As a part of my quarantine reading, I am reading James Gillett's Texas Rangers memoirs, Six Years with the Texas Rangers, written in the 1920s. Of course he was writing mainly from memory, so some of his details may be off, but I'm finding it to be very believable and well written.
In writing about the year 1875, Gillett records that he and some other Rangers purchased new Winchester 1873s. He wrote:
As soon as we were located in the new camp, Privates Nevill, Bell and Seiker obtained permission from Captain Roberts to visit Austin to buy a case of ten Winchesters. Up to this time the company was armed with .50 caliber Sharps carbines. These guns would heat easily and thus were very inaccurate shooters. The state furnished this weapon to its rangers at a cost of $17.50, and at that time furnished no other class of gun. The new center-fire 1873-model Winchester had just appeared on the market and sold at $50 for the rifle and $40 for the carbine. A ranger who wanted a Winchester had to pay for it out of his own pocket and supply his own ammunition as well, for the state furnished cartridges only for the Sharps gun. However, ten men in Company D, myself included, were willing to pay the price to have a superior arm. I got carbine number 13401, and for the next six years of my ranger career I never used any other weapon. I have killed almost every kind of game that is found in Texas, from the biggest old bull buffalo to a fox squirrel with this little .44 Winchester. Today I still preserve it as a prized memento of the past.
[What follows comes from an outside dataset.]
"PBE0-D3(BJ)": 5.38}}, "products": {"distances_Å": {"M–X": 2.11, "M–Y": 2.36, "Y–H": 3.78, "X–H": 1.03}, "Bader_charges": {"M": 3.01, "X": -1.94, "Y": -0.68, "H": 0.42}, "Y's_neighbours_Å": "Si 2.36", "gap_at_Γ_eV": {"r²SCAN+rVV10": 3.6, "PBE0-D3(BJ)": 5.27}}, "atoms_about_M_in_the_products_Å": "Si(M) 0.00 0.00 0.00; O -0.95 -0.01 1.34; N -0.78 -0.02 -1.58; N 0.33 1.74 -0.28; N(X) 0.54 -1.86 0.83; Br(Y) 2.01 -0.51 -1.13; Si 0.06 1.55 -1.99; H(H) -0.22 -2.07 1.50; Si -1.22 -1.53 -2.20; Si -2.15 -0.47 2.32; Si 1.98 -1.81 1.98; Si 0.53 -3.31 -0.26; N 0.04 -2.82 -1.93; O 2.03 -0.60 3.05; O -2.70 -2.01 2.28; N 2.08 -4.04 -0.23; O 1.80 -3.19 2.84; N 0.02 -4.55 1.00; O 4.62 0.28 -1.39; N 4.16 -2.51 -1.15; Si 4.76 -1.17 -2.07", "rates": {"25 °C": {"free_energy_of_reaction_eV": 2.53}, "400 °C": {"free_energy_of_reaction_eV": 3.14}, "900 °C": {"free_energy_of_reaction_eV": 3.94}}}}, {"cell": 3, "atoms_M_and_X": [93, 5], "chosen_for": "low products", "outcome": "The path has one saddle.", "over_the_free_gas_and_the_bare_film_eV": {"before the top": {"r²SCAN+rVV10": 0.42, "r²SCAN": 0.86, "rev-vdW-DF2": 0.49, "PBE0-D3(BJ)": 0.23}, "top": {"r²SCAN+rVV10": 1.74, "r²SCAN": 2.18, "rev-vdW-DF2": 1.65, "PBE0-D3(BJ)": 1.57}, "products": {"r²SCAN+rVV10": -0.94, "r²SCAN": -0.53, "rev-vdW-DF2": -0.69, "PBE0-D3(BJ)": -1.22}}, "barrier_eV": {"r²SCAN+rVV10": 1.31, "r²SCAN": 1.32, "rev-vdW-DF2": 1.17, "PBE0-D3(BJ)": 1.33}, "r²SCAN+rVV10": {"zero-point_energies_to_add_eV": {"before the top": 0.08, "top": -0.01, "products": 0.19}, "top's_imaginary_wavenumber_with_the_rest_of_the_film_held_per_cm": 961, "bare_film": {"M's_neighbours_Å": "O 1.61, N 1.73, N 1.74, N 1.87", "X's_neighbours_Å": "Si 1.71, Si 1.72, Si 1.87", "angles_at_X_from_M_degrees": [89, 153], "distances_Å": {"M–X": 1.87}, "Bader_charges": {"M": 3.1, "X": -2.27}, "gap_at_Γ_eV": {"r²SCAN+rVV10": 3.21, "PBE0-D3(BJ)": 4.96}}, "before the top": {"distances_Å": {"M–X": 1.88, "M–Y": 3.73, "Y–H": 1.43, "X–H": 3.64}, "Bader_charges": {"M": 3.1, "X": -2.27, "Y": -0.15, "H": 0.13}, "Y's_neighbours_Å": "H 1.43", "gap_at_Γ_eV": {"r²SCAN+rVV10": 3.2, "PBE0-D3(BJ)": 4.94}}, "top": {"distances_Å": {"M–X": 2.07, "M–Y": 2.68, "Y–H": 1.67, "X–H": 1.59}, "Bader_charges": {"M": 3.02, "X": -2.12, "Y": -0.39, "H": 0.27}, "gap_at_Γ_eV": {"r²SCAN+rVV10": 3.29, "PBE0-D3(BJ)": 5.02}}, "products": {"distances_Å": {"M–X": 3.08, "M–Y": 2.27, "Y–H": 3.28, "X–H": 1.01}, "Bader_charges": {"M": 3.03, "X": -2.01, "Y": -0.69, "H": 0.46}, "Y's_neighbours_Å": "Si 2.27", "gap_at_Γ_eV": {"r²SCAN+rVV10": 3.38, "PBE0-D3(BJ)": 5.12}}, "atoms_about_M_at_the_top_Å": "Si(M) 0.00 0.00 0.00; O 0.36 -1.04 -1.22; N 1.18 1.15 -0.60; N -0.85 0.72 1.35; N(X) -0.89 -1.66 0.85; H(H) -1.85 -1.08 -0.28; Br(Y) -2.42 0.24 -1.13; Si -1.75 -0.65 1.93; O 2.54 -0.48 1.15; Si 2.79 0.84 0.11; Si -0.26 -2.11 -2.23; Si -0.47 -3.27 1.34; O -0.93 -3.28 -1.38; O -1.25 -1.31 -3.26; N -3.44 -0.80 1.56; O 1.10 -3.60 1.19; O -0.88 -3.32 2.90; Si -4.37 -1.87 0.51; N -4.28 -2.17 -1.22", "rates": {"25 °C": {"log10_prefactor_per_s": 13.9, "log10_rate_once_there_per_s": -8.3, "log10_rate_at_1_bar_per_s": -24.4, "its_range_over_the_methods": [-31.9, -21.5], "free_energy_of_reaction_eV": -0.28}, "400 °C": {"log10_prefactor_per_s": 13.3, "log10_rate_once_there_per_s": 3.5, "log10_rate_at_1_bar_per_s": -8.0, "its_range_over_the_methods": [-11.3, -6.7], "free_energy_of_reaction_eV": 0.33}, "900 °C": {"log10_prefactor_per_s": 13.1, "log10_rate_once_there_per_s": 7.5, "log10_rate_at_1_bar_per_s": -2.3, "its_range_over_the_methods": [-4.2, -1.5], "free_energy_of_reaction_eV": 1.14}}}}, {"cell": 3, "atoms_M_and_X": [93, 29], "chosen_for": "a low top", "outcome": "The path has 2 saddles. With the rest of the film held, the reacting atoms have no unstable vibration at the top, so their softest stands in for it, and any rate is rougher. The products' lowest form is 0.77 eV under the path's own end. M and X stay bonded in the products.", "over_the_free_gas_and_the_bare_film_eV": {"before the top": {"r²SCAN+rVV10": 0.62, "r²SCAN": 1.05, "rev-vdW-DF2": 0.66, "PBE0-D3(BJ)": 0.44}, "top": {"r²SCAN+rVV10": 1.11, "r²SCAN": 1.54, "rev-vdW-DF2": 1.14, "PBE0-D3(BJ)": 0.88}, "products": {"r²SCAN+rVV10": 0.29, "r²SCAN": 0.72, "rev-vdW-DF2": 0.35, "PBE0-D3(BJ)": 0.01}}, "barrier_eV": {"r²SCAN+rVV10": 0.49, "r²SCAN": 0.49, "rev-vdW-DF2": 0.48, "PBE0-D3(BJ)": 0.44}, "r²SCAN+rVV10": {"zero-point_energies_to_add_eV": {"before the top": 0.06, "top": 0.11, "products": 0.18}, "each_step's_start,_saddle_and_end_over_the_path's_start,_at_the_search's_settings,_eV": [[0.0, 0.41, 0.4], [0.4, 0.51, 0.47]], "bare_film": {"M's_neighbours_Å": "O 1.61, N 1.73, N 1.74, N 1.87", "X's_neighbours_Å": "Si 1.71, Si 1.73, Si 1.73", "angles_at_X_from_M_degrees": [93, 156], "distances_Å": {"M–X": 1.73}, "Bader_charges": {"M": 3.1, "X": -2.31}, "gap_at_Γ_eV": {"r²SCAN+rVV10": 3.21, "PBE0-D3(BJ)": 4.96}}, "before the top": {"distances_Å": {"M–X": 1.74, "M–Y": 3.51, "Y–H": 1.48, "X–H": 3.35}, "Bader_charges": {"M": 3.09, "X": -2.3, "Y": -0.27, "H": 0.21}, "Y's_neighbours_Å": "H 1.48", "gap_at_Γ_eV": {"r²SCAN+rVV10": 3.21, "PBE0-D3(BJ)": 4.94}}, "top": {"distances_Å": {"M–X": 1.92, "M–Y": 2.93, "Y–H": 1.9, "X–H": 1.1}, "Bader_charges": {"M": 3.03, "X": -2.11, "Y": -0.63, "H": 0.45}, "gap_at_Γ_eV": {"r²SCAN+rVV10": 3.21, "PBE0-D3(BJ)": 4.94}}, "products": {"distances_Å": {"M–X": 1.94, "M–Y": 2.32, "Y–H": 3.83, "X–H": 1.03}, "Bader_charges": {"M": 3.03, "X": -2.04, "Y": -0.7, "H": 0.47}, "Y's_neighbours_Å": "Si 2.32", "gap_at_Γ_eV": {"r²SCAN+rVV10": 3.32, "PBE0-D3(BJ)": 5.06}}, "atoms_about_M_at_the_top_Å": "Si(M) 0.00 0.00 0.00; O 0.29 -0.89 -1.32; N 1.14 1.23 -0.54; N -0.58 -1.40 1.04; N(X) -1.12 0.98 1.22; H(H) -1.80 1.11 0.37; Si -1.75 -0.53 1.92; O 2.53 -0.33 1.20; Br(Y) -2.57 0.55 -1.27; Si 2.76 0.98 0.15; Si -1.75 2.38 2.09; O -1.36 -1.18 -3.29; N -3.43 -0.65 1.55; O 0.21 1.53 3.62; N -2.43 3.46 0.94; N -2.92 1.53 3.08; Si -4.24 0.83 2.06; N -3.92 3.22 -1.47", "rates": {"25 °C": {"log10_prefactor_per_s": 11.5, "log10_rate_once_there_per_s": 3.2, "log10_rate_at_1_bar_per_s": -15.8, "its_range_over_the_methods": [-23.2, -11.9], "free_energy_of_reaction_eV": 0.94}, "400 °C": {"log10_prefactor_per_s": 11.9, "log10_rate_once_there_per_s": 8.3, "log10_rate_at_1_bar_per_s": -4.6, "its_range_over_the_methods": [-7.8, -2.8], "free_energy_of_reaction_eV": 1.57}, "900 °C": {"log10_prefactor_per_s": 12.0, "log10_rate_once_there_per_s": 9.9, "log10_rate_at_1_bar_per_s": -0.6, "its_range_over_the_methods": [-2.5, 0.4], "free_energy_of_reaction_eV": 2.38}}}, "doubts": ["Some of these results are doubtful; see the notes after them."], "notes_on_the_results": {"doubts": ["The path's own end is only 0.04 eV under its top, so the way on to the products' lowest form may pass higher."]}}, {"cell": 3, "atoms_M_and_X": [95, 40], "chosen_for": "a low top", "outcome": "The path has 2 saddles. The barrier counts from another minimum of the molecule's, which lies 0.19 eV under the path's start. M and X stay bonded in the products.", "over_the_free_gas_and_the_bare_film_eV": {"before the top": {"r²SCAN+rVV10": 0.42, "r²SCAN": 0.86, "rev-vdW-DF2": 0.48, "PBE0-D3(BJ)": 0.23}, "top": {"r²SCAN+rVV10": 0.63, "r²SCAN": 1.07, "rev-vdW-DF2": 0.68, "PBE0-D3(BJ)": 0.48}, "products": {"r²SCAN+rVV10": 0.37, "r²SCAN": 0.81, "rev-vdW-DF2": 0.38, "PBE0-D3(BJ)": 0.15}}, "barrier_eV": {"r²SCAN+rVV10": 0.21, "r²SCAN": 0.21, "rev-vdW-DF2": 0.2, "PBE0-D3(BJ)": 0.25}, "r²SCAN+rVV10": {"zero-point_energies_to_add_eV": {"before the top": 0.08, "top": 0.01, "products": 0.16}, "top's_imaginary_wavenumber_with_the_rest_of_the_film_held_per_cm": 179, "each_step's_start,_saddle_and_end_over_the_path's_start,_at_the_search's_settings,_eV": [[0.0, 0.01, -0.18], [-0.18, -0.16, -0.25]], "bare_film": {"M's_neighbours_Å": "O 1.62, N 1.71, N 1.72, N 1.75", "X's_neighbours_Å": "Si 1.72, Si 1.77, Si 1.78", "angles_at_X_from_M_degrees": [87, 122], "distances_Å": {"M–X": 1.72}, "Bader_charges": {"M": 3.13, "X": -2.29}, "gap_at_Γ_eV": {"r²SCAN+rVV10": 3.21, "PBE0-D3(BJ)": 4.96}}, "before the top": {"distances_Å": {"M–X": 1.71, "M–Y": 3.3, "Y–H": 1.43, "X–H": 3.56}, "Bader_charges": {"M": 3.13, "X": -2.3, "Y": -0.15, "H": 0.13}, "Y's_neighbours_Å": "H 1.43", "gap_at_Γ_eV": {"r²SCAN+rVV10": 3.21, "PBE0-D3(BJ)": 4.94}}, "top": {"distances_Å": {"M–X": 1.75, "M–Y": 3.27, "Y–H": 1.58, "X–H": 1.5}, "Bader_charges": {"M": 3.13, "X": -2.19, "Y": -0.42, "H": 0.3}, "gap_at_Γ_eV": {"r²SCAN+rVV10": 3.21, "PBE0-D3(BJ)": 4.94}}, "products": {"distances_Å": {"M–X": 1.84, "M–Y": 2.49, "Y–H": 2.31, "X–H": 1.03}, "Bader_charges": {"M": 3.05, "X": -2.01, "Y": -0.66, "H": 0.44}, "Y's_neighbours_Å": "Si 2.49", "gap_at_Γ_eV": {"r²SCAN+rVV10": 3.19, "PBE0-D3(BJ)": 4.93}}, "atoms_about_M_at_the_top_Å": "Si(M) 0.00 0.00 0.00; O -0.43 -1.40 0.68; N 1.31 -0.41 -0.99; N -0.96 1.03 -1.04; N(X) 0.47 1.33 1.03; H(H) -0.68 1.06 1.95; Si -0.16 2.41 -0.28; Si 1.89 -2.00 -0.66; Si 0.50 -2.12 1.82; Si 1.17 -0.06 -2.64; O 0.85 -0.87 2.73; Si 2.12 1.39 1.81; Br(Y) -1.94 0.37 2.61; O 3.21 0.47 0.99; N 1.20 3.00 -1.21; N -1.36 3.55 0.25; N 2.43 3.10 1.46; N -3.37 -2.24 2.86; N -2.98 3.07 2.56", "rates": {"25 °C": {"log10_prefactor_per_s": 13.6, "log10_rate_once_there_per_s": 10.1, "log10_rate_at_1_bar_per_s": -6.1, "its_range_over_the_methods": [-13.5, -3.5], "free_energy_of_reaction_eV": 0.99}, "400 °C": {"log10_prefactor_per_s": 13.0, "log10_rate_once_there_per_s": 11.5, "log10_rate_at_1_bar_per_s": -0.1, "its_range_over_the_methods": [-3.4, 1.1], "free_energy_of_reaction_eV": 1.59}, "900 °C": {"log10_prefactor_per_s": 12.9, "log10_rate_once_there_per_s": 12.0, "log10_rate_at_1_bar_per_s": 2.1, "its_range_over_the_methods": [0.3, 2.8], "free_energy_of_reaction_eV": 2.37}}}}], "run_times": ["r²SCAN+rVV10 relaxation of the film alone, in VASP, 3 runs (110 atoms): 224 to 251 s each on 16 vCPUs (AMD EPYC, Intel Xeon).", "a search for the reaction's paths with the learned potential PET-MAD and D3(BJ), 3 runs (112 atoms): 5,811 to 10,062 s each on 8 vCPUs (AMD EPYC).", "r²SCAN+rVV10 search for the saddle and its two sides, in VASP, with the learned potential PET-MAD choosing the steps, 6 runs (112 atoms): 1,055 to 3,289 s each on 16 vCPUs (AMD EPYC, Intel Xeon).", "r²SCAN+rVV10 relaxation of the products, in VASP, with the learned potential PET-MAD choosing the steps, 6 runs (112 atoms): 126 to 257 s each on 16 vCPUs (AMD EPYC, Intel Xeon).", "single points in r²SCAN+rVV10, then rev-vdW-DF2, then r²SCAN, then PBE0-D3(BJ), in VASP, 18 runs (2 to 112 atoms): 338 to 1,706 s each on 16 vCPUs (AMD EPYC, Intel Xeon).", "r²SCAN+rVV10 vibrations of the reacting atoms, by finite differences, in VASP, 20 runs (110 to 112 atoms): 478 to 1,222 s each on 16 vCPUs (AMD EPYC, Intel Xeon).", "r²SCAN+rVV10 single points with no spin, opposed spins and as a triplet, in VASP, 10 runs (112 atoms): 400 to 1,305 s each on 16 vCPUs (AMD EPYC, Intel Xeon).", "r²SCAN+rVV10 relaxation of the film once the gas is taken out, in VASP, with the learned potential PET-MAD choosing the steps, 6 runs (110 atoms): 166 to 225 s each on 16 vCPUs (AMD EPYC, Intel Xeon).", "r²SCAN+rVV10 relaxation and vibrations of the free gas, in VASP (2 atoms): 370 s on 16 vCPUs (AMD EPYC)."]}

I found this paragraph to be very intriguing. I haven't done any research, but I wonder where that carbine is now. Perhaps someone here knows. Is it in a museum somewhere? If I had tons of extra money, I'd send off for the factory letter--I think that would be interesting (I wonder how many times that gun has been lettered).
Also, I used an inflation estimator app to find the following. The $17.50 charged for the Sharps carbines would be worth $410.64 in 2020. The $50 for an 1873 rifle would be $1173.25 and the $40 for a carbine would be $938.60. If Gillett's memory for prices is correct, those Winchesters were not inexpensive.
Anyway, I thought that this was interesting and thought that it might be of interest to others.